Monday, March 14, 2011: 9:00 AM
Room 351 B (George R. Brown Convention Center)
During the exploitation of Sichuan highly sour gas field in China, the content of hydrogen sulfide in some wells is more than 10%. Since there is not so much experience on the corrosion of carbon steels under this kind of conditions, it is difficult to design corrosion control methods and select inhibitors. In this paper, the H2S/CO2 corrosion of X60 pipeline steel under 0.15~2.5MPa H2S partial pressures and 30~120 oC were studied. High temperature and pressure corrosion simulation experiments, SEM and XRD were employed to investigate the effects of partial pressure and temperature on corrosion rate, characteristics of localized corrosion and evolution of corrosion product.
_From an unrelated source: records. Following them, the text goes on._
DFT results

Q: What does DFT (PBE) give for Mn$_2$HgSSe$_2$ [Imm2, orthorhombic]?
A: The ΔE$_f$ is -0.33 eV/atom.

Q: What does r2SCAN meta-GGA give for Mg2Cd3ZnTe6 [C222] (+1% uniaxial strain along [100])?
A: The calculated band gap E$_g$ is 1.78 eV.

In experiments on ZnSiO3 (ilmenite, R-3) at ambient pressure, the density is 5.253 g/cm³ (X-ray density, powder X-ray diffraction).
Task: estimate the DFT (PBE) result for ZnSiO$_3$ [C2/m, monoclinic] (at 6 GPa).
Answer: a-axis lattice constant 14.38 angstrom, cell parameter along the b axis 2.752 angstrom, cell parameter along the c axis 5.202 angstrom, theoretical density 4.681 g cm⁻³, avg. NN distance r$_{NN}$ 1.775 angstrom and ⟨d⟩ from the Zn site to its 3 NNs 1.923 angstrom

Q: What does GFN1-xTB (tight binding) give for a sheet of TaNbMo2Se8?
A: The DOS within ~0.2 eV of E$_F$ is 0.650 states/eV per atom.

Task: estimate the DFT (PBEsol) result for ordered Mg$_{0.4}$Zn$_{0.6}$O [R3m, rhombohedral] (at 3 GPa).
Answer: volume per atom 11.6 Å³ per atom

Q: What does DFT (PBEsol) give for Zr$_2$PbCaO$_6$ [P4/mmm, tetragonal] (remark: doubtful)?
A: The conduction-band effective mass is 0.69 m_e.

Task: estimate the DFT (PBEsol) result for TaW [Pm-3m].
Answer: DOS within ~0.2 eV of E$_F$ 0.684 states/eV per atom, mean Fermi velocity ⟨v$_F$⟩ 7.137 10⁵ m/s, G$_{VRH}$ 79.83 GPa, Young's modulus (Voigt–Reuss–Hill average) 217.7 GPa, elastic tensor component C$_{11}$ 391.3 GPa and elastic tensor component C$_{12}$ 202.4 GPa

Task: estimate the PBEsol+U result for GaZnScO$_4$ [R3m, rhombohedral].
Answer: volume per atom 11.1 Å³ per atom

In experiments on ZnO (P63mc), the volume is 11.90 Å³/atom (293 K, diffraction).
Q: What does revPBE give for ZnO [F-43m]?
A: The volume per atom is 12.6 Å³ per atom.

Task: estimate the r2SCAN meta-GGA result for gray antimony (Sb) (uniaxial strain ε = +2% along [11$\bar{2}$0]) (remark: doubtful: the average over energy may be far from the value at the Fermi level itself, and can even change the other way).
Answer: DOS within ~0.2 eV of E$_F$ 0.056 states/eV per atom

Task: estimate the rev-vdW-DF2 result for ordered Sn$_{0.5}$Ge$_{0.5}$Se [Pmc2$_1$, orthorhombic] (+1.5% biaxial strain in (001), no Poisson relaxation).
Answer: calculated band gap E$_g$ 0.70 eV

Task: estimate the r2SCAN+D3(BJ) result for ScHO$_2$ [Cmc2$_1$, orthorhombic] (at 4 GPa).
Answer: wavenumber of the lowest-lying optical phonon at the Brillouin zone centre (negative if imaginary) 159.8 cm-1

In experiments on Mg0.5Zn0.5O (alloy), the band gap is 4.5 eV (film).
Q: What does DFT (PBE) give for ordered Mg$_{0.5}$Zn$_{0.5}$O [P3m1, trigonal] (uniaxial strain ε = -1.5% along [11$\bar{2}$0])?
A: The calculated band gap E$_g$ is 1.79 eV.

When CaS (Fm-3m) is measured, the static permittivity is 9.3.
Task: estimate the PBE+D3 result for rock-salt CaS [Fm-3m].
Answer: low-frequency dielectric constant 11.7

Task: estimate the DFT-LDA result for β-InSe [P63/mmc] (-3% biaxial strain in the (0001) plane).
Answer: wavenumber of the lowest-lying optical phonon at the Brillouin zone centre (negative if imaginary) 16.90 cm-1

Q: What does r2SCAN meta-GGA give for CdZn3O4 [Cm] (at 12 GPa)?
A: The hole conductivity effective mass (directional harmonic mean) is 0.460 m_e.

Under 1~2MPa H2S, the corrosion rate increases with elevating temperature up to 60 oC and then drop down gradually. Serious pitting corrosion can be found at 30oC. At 60 oC, corrosion rate increased gradually with H2S and CO2 partial pressure, close to a stable value up to 1.5MPa H2S. Under higher partial pressure, obvious pitting corrosion can also be found, whose morphology was different from that formed at low temperature. Temperature and partial pressure directly affected the morphology and composition of corrosion products, which in turn caused the change of corrosion rate and occurrence of localized corrosion.